I am trying to learn Kafka by taking the classic Twitter streaming example. I am trying to use my producer to stream twitter data based on 2 filters to different partition of same topic. For example, twitter data with tracks='Google' to one partition and track='Apple' to another.
class Producer(StreamListener):
def __init__(self, producer):
self.producer = producer
def on_data(self, data):
self.producer.send(topic_name, value=data)
return True
def on_error(self, error):
print(error)
twitter_stream = Stream(auth, Producer(producer))
twitter_stream.filter(track=["Google"])
How do i add another track and stream that data to another partition.
Likewise, how do i make my consumer consume from a specific partition.
consumer = KafkaConsumer(
topic_name,
bootstrap_servers=['localhost:9092'],
auto_offset_reset='latest',
enable_auto_commit=True,
auto_commit_interval_ms = 5000,
max_poll_records = 100,
value_deserializer=lambda x: json.loads(x.decode('utf-8')))
After some research, I was able to resolve this issue:
In the producer side, specify the partition:
self.producer.send(topic_name, value=data,partition=0)
In the consumer side,
consumer = KafkaConsumer(
bootstrap_servers=['localhost:9092'],
auto_offset_reset='latest',
enable_auto_commit=True,
auto_commit_interval_ms = 5000,
max_poll_records = 100,
value_deserializer=lambda x: json.loads(x.decode('utf-8')))
consumer.assign([TopicPartition('trial', 0)])

_EXERCISE DESCRIPTION:_
In the Kafka partitioning thread, what argument does the resolution add to the producer's send call to specify the partition?

_DATA LISTING:_
Computed values

| Formula | Symmetry | System | Functional | Atomic volume [Å³ per atom] | lab value |
|---|---|---|---|---|---|
| BaSrZr2S6 | P-6m2 | at 0.5 GPa | PBEsol | 23.6 | - |
| InY₂N₃ | Immm, orthorhombic | - | PBE | 14.2 | - |
| CuAu-ordered Ga2PAs | P-4m2 | -1.6% biaxial strain in the (001) plane | PBE | 21.8 | - |
| rhombohedral silver bismuth selenide | - | - | PBEsol | 23.8 | volume 24.77 Å³/atom (diffraction) |
| T2-MgAl2C2 | P-3m1 | -1.6% biaxial strain in the (11-20) plane | PBEsol | 11.1 | unstrained MgAl2C2 (P-3m1): volume 11.49 Å³/atom (298 K, diffraction) |
| TiBaO₂S | P4/mmm, tetragonal | at 7.5 GPa | PBE+U | 15.8 | - |
| In2O3 | C2/m | - | PBEsol | 13.2 | In2O3 (R-3c): volume 12.61 Å³/atom (diffraction) |
| SnS2 | Fd-3m | - | PBE+D3(BJ) | 23.1 | - |
| Fe3Rh3AsP2 | Pm | - | PBE | 13.1 | - |
| MoTaGeSi₃ | Amm2, orthorhombic | - | PBEsol | 14.2 | - |
| NbWMo2 | Pm | - | PET-OMAD-S (machine-learned potential) | 15.9 | - |
| ZnGeNAs | P3m1, trigonal | - | PBE | 17.3 | - |
| Y5Bi3 | P63/mcm | - | PBEsol | 27.9 | Y5Bi3 (Pnma): volume 28.87 Å³/atom (diffraction) |
| Bi2VPO8 | I-4 | - | PBE | 12.6 | - |
| ScFe2 | Fd-3m | - | PBEsol | 13.3 | volume 14.53 Å³/atom (diffraction) |
| Cs (cesium) | P6₃/mmc, hexagonal | - | MS2 | 120.7 | Cs (Im-3m): volume 111.66 Å³/atom (78 K, diffraction) |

Ir-Rh compound IrRh3 in Pm-3m by PET-OMat-S (machine-learned potential) -> formation energy -0.01 eV/atom
Ti-Co-Pd compound Ti2CoPd in P4/mmm by EAM (force field) -> volume 15.4 Å³/atom
Y-Fe-Ag-Au compound Y6Fe4AgAu in I4/mmm by DFT-PBEsol -> formation energy -0.06 eV/atom
VFePd4 in Cmmm, on the lattice of NbFePd4 by DFT-PBEsol (remark: doubtful) -> mean distance to the nearest neighbour 2.648 Å, mean distance from the V site to its 12 nearest neighbours 2.680 Å
Sr2Ag2PSb in P-6m2, +4.5% equibiaxial strain in (10-10), other strain components zero by HSE12s+SOC -> energy relative to the unstrained cell 32.74 meV/atom, mean in-plane stress, positive in tension 3.980 GPa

_RESULT FOR THIS TASK:_
partition=0